Threshold | AKA Heavyside
Treshold(x) =
\begin{cases}
1 \text{ if } x \geq tresh \\
0 \text{ if } x < tresh
\end{cases}
We usually don't use this as we can't propagate the gradient back
LogSigmoid
LogSigmoid(x) = \ln \left(
\frac{
1
}{
1 + e^{-x}
}
\right)
\frac{d\,LogSigmoid(x)}{dx} = \frac{1}{1 + e^x}
This was designed to help with numerical instabilities
Softmin
Softmin(x_j) = \frac{
e^{-x_j}
}{
\sum_{i} e^{-x_i}
} \forall i \in \{0, ..., N\}
IT IS AN OUTPUT FUNCTION and transforms the input
into a vector of probabilities, giving
higher values to small numbers
Softmax
Softmax(x_j) = \frac{
e^{x_j}
}{
\sum_{i} e^{x_i}
} \forall i \in \{0, ..., N\}
IT IS AN OUTPUT FUNCTION and transforms the input
into a vector of probabilities, giving
higher values to high numbers
In a way, we could say that the softmax is just a sigmoid made for all values, instead of just one.

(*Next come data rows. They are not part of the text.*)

{"compound": "ScSF", "space_group": "P4_2/mmc", "method": "DFT (r2SCAN)", "ε_elec from r2SCAN": 5.14}
{"compound": "MnIr2Be", "space_group": "Fm-3m", "method": "DFT (r2SCAN)", "net magnetization [μB/atom]": 0.00}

DFT results

Ta4Nb2C3 (P3m1), neutral Ta-on-Nb antisite (site 1 of 2), 36-atom cell, from the pure elements
functional: r²SCAN
formation energy: -0.16 eV

Ir3Si(101) surface (I4/mcm), 4.4-Å-thick slab
functional: r²SCAN
density of states within about 0.2 eV of the Fermi level: 1.023 states/eV per atom

Sc2ZrPd (P4/mmm)
functional: GGA-PBEsol
density of states within about 0.2 eV of the Fermi level: 1.109 states/eV per atom
mean Fermi velocity: 3.023 10⁵ m/s
shear modulus (Hill average): 42.79 GPa
Young's modulus (Hill average): 111.2 GPa
elastic constant C11: 158.0 GPa
elastic constant C12: 62.67 GPa

Cu2HgSiS3Se (Cm)
functional: r²SCAN
volume: 20.0 Å³ per atom

MnIr3 (P-6m2), molybdenum substitutional on manganese, 1 out of 9
functional: HSE
substitution energy: -2.78 eV

Pb3SnSe4(100) surface (I4/mmm), 9.1-Å-thick slab
functional: r²SCAN
ionization potential: 4.27 eV

stannite Cu2CdSnS4 (I-42m), beryllium substitutional on cadmium, 1 out of 4
functional: HSE
remark: doubtful
theoretical widest gap near the Fermi level: 1.072 eV
measured: undoped Cu2CdSnS4 (tetragonal, I-42m): band gap = 1.39 eV

Ca5InSi2 (Fmmm), neutral calcium-on-indium antisite defect, 32-atom cell, μ_i = μ_i(pure element)
functional: WC
remark: doubtful: it includes the strain energy of another functional's geometry
formation energy: 2.13 eV

SrCaGe (P-62m), (10-10) surface, 6.9 Å film
functional: HSE03+SOC
remark: doubtful
work function: 2.52 eV

BeHgS2 (I-42d)
functional: GGA-PBEsol
lowest optical phonon at the zone centre (negative if imaginary): 45.05 cm⁻¹

VPd6Au2 (C2/m)
functional: GGA-PBEsol
formation energy: -0.15 eV per atom

CsRbPtC2 (P3m1)
functional: r²SCAN
theoretical widest gap near the Fermi level: 1.338 eV
theoretical gap between filled and empty levels: 1.338 eV

NbIn (I4/mmm), gallium substitutional on indium, 1 out of 12
functional: GGA-PBEsol
substitution energy: -0.16 eV

Ti2TaMn(110) surface (P4/mmm), 4.2-Å-thick slab
functional: r²SCAN
mean distance to the nearest neighbour: 2.462 Å
distance between the film's outermost nuclei: 2.022 Å
shortest distance between two atoms: 2.380 Å

CaNi2In2(110) surface (C2/m), 11.1-Å-thick slab
functional: GGA-PBEsol
surface energy: 1.14 J/m²

ordered Ge2.5Si1.5C(010) surface (Imm2), 3.6-Å-thick slab
functional: HISS
work function: 4.39 eV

{"formula": "Li5AmO5", "sg": "C2/m", "xc": "r²SCAN", "mean Bader basin volume (Li) [Å³]": 3.3, "mean Bader basin volume (Am) [Å³]": 14.0, "mean Bader basin volume (O) [Å³]": 17.4}
{"formula": "Ca-Y-Zn compound Ca2Y2Zn3", "sg": "R-3m", "xc": "r²SCAN", "mean Bader basin volume (Ca) [Å³]": 18.1, "mean Bader basin volume (Y) [Å³]": 20.1, "mean Bader basin volume (Zn) [Å³]": 35.5}
{"formula": "MnPd3Ga2", "sg": "P4/mmm", "xc": "r²SCAN", "mean Bader basin volume (Mn) [Å³]": 11.9, "mean Bader basin volume (Pd) [Å³]": 17.4, "mean Bader basin volume (Ga) [Å³]": 11.9}
{"formula": "NiRh4Zn", "sg": "C2/m", "xc": "r²SCAN", "mean Bader basin volume (Ni) [Å³]": 10.8, "mean Bader basin volume (Rh) [Å³]": 14.5, "mean Bader basin volume (Zn) [Å³]": 10.3}
{"formula": "Gd2Mn2O7", "sg": "Fd-3m", "xc": "r2SCAN+U", "mean Bader basin volume (Gd) [Å³]": 13.7, "mean Bader basin volume (Mn) [Å³]": 6.9, "mean Bader basin volume (O) [Å³]": 12.0}
{"formula": "Mg-In-Bi compound MgIn6Bi2", "sg": "C2/c", "xc": "r2SCAN+rVV10", "mean Bader basin volume (Mg) [Å³]": 9.0, "mean Bader basin volume (In) [Å³]": 26.9, "mean Bader basin volume (Bi) [Å³]": 37.0}
{"formula": "C44H32O2P2", "sg": "C2", "xc": "r2SCAN+rVV10", "mean Bader basin volume (C) [Å³]": 11.5, "mean Bader basin volume (H) [Å³]": 6.8, "mean Bader basin volume (P) [Å³]": 17.0, "mean Bader basin volume (O) [Å³]": 13.4}
{"formula": "PbMn5Cl12", "sg": "C2/m", "xc": "r2SCAN+U+rVV10", "mean Bader basin volume (Pb) [Å³]": 22.9, "mean Bader basin volume (Mn) [Å³]": 11.5, "mean Bader basin volume (Cl) [Å³]": 29.3}
{"formula": "C9H5ClFNO2S", "sg": "P2_1/c", "xc": "r2SCAN+rVV10", "mean Bader basin volume (C) [Å³]": 9.7, "mean Bader basin volume (H) [Å³]": 5.9, "mean Bader basin volume (O) [Å³]": 18.2, "mean Bader basin volume (N) [Å³]": 15.7, "mean Bader basin volume (S) [Å³]": 6.9, "mean Bader basin volume (Cl) [Å³]": 28.3}
{"formula": "sodium palladium gallium oxide NaPdGaO4", "sg": "Imma", "xc": "r²SCAN", "mean Bader basin volume (Na) [Å³]": 8.3, "mean Bader basin volume (Pd) [Å³]": 11.7, "mean Bader basin volume (Ga) [Å³]": 7.4, "mean Bader basin volume (O) [Å³]": 13.4}
{"formula": "Ga3O3N", "sg": "R-3m", "xc": "r²SCAN", "mean Bader basin volume (Ga) [Å³]": 7.8, "mean Bader basin volume (O) [Å³]": 12.0, "mean Bader basin volume (N) [Å³]": 12.3}
{"formula": "potassium mercury aluminum fluoride KHgAlF6", "sg": "P-31c", "xc": "r²SCAN", "mean Bader basin volume (K) [Å³]": 20.6, "mean Bader basin volume (Hg) [Å³]": 19.8, "mean Bader basin volume (Al) [Å³]": 3.0, "mean Bader basin volume (F) [Å³]": 16.1}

monoclinic WAlO4 (space group #12), applied [100]–[010] shear of +3% by PET-MAD-S 1.6+D3(BJ) (machine-learned potential) -> energy relative to the unstrained cell 4.207 meV/atom, shear stress 4.619 GPa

In other words, a softmax is a generalization of a sigmoid function.
LogSoftmax
LogSoftmax(x_j) = \ln \left(
\frac{
e^{x_j}
}{
\sum_{i} e^{x_i}
}
\right )\forall i \in \{0, ..., N\}
Used mostly as a loss-function but uncommon
for activation-functions and it is used to
deal with numerical instabilities and
as a component for other losses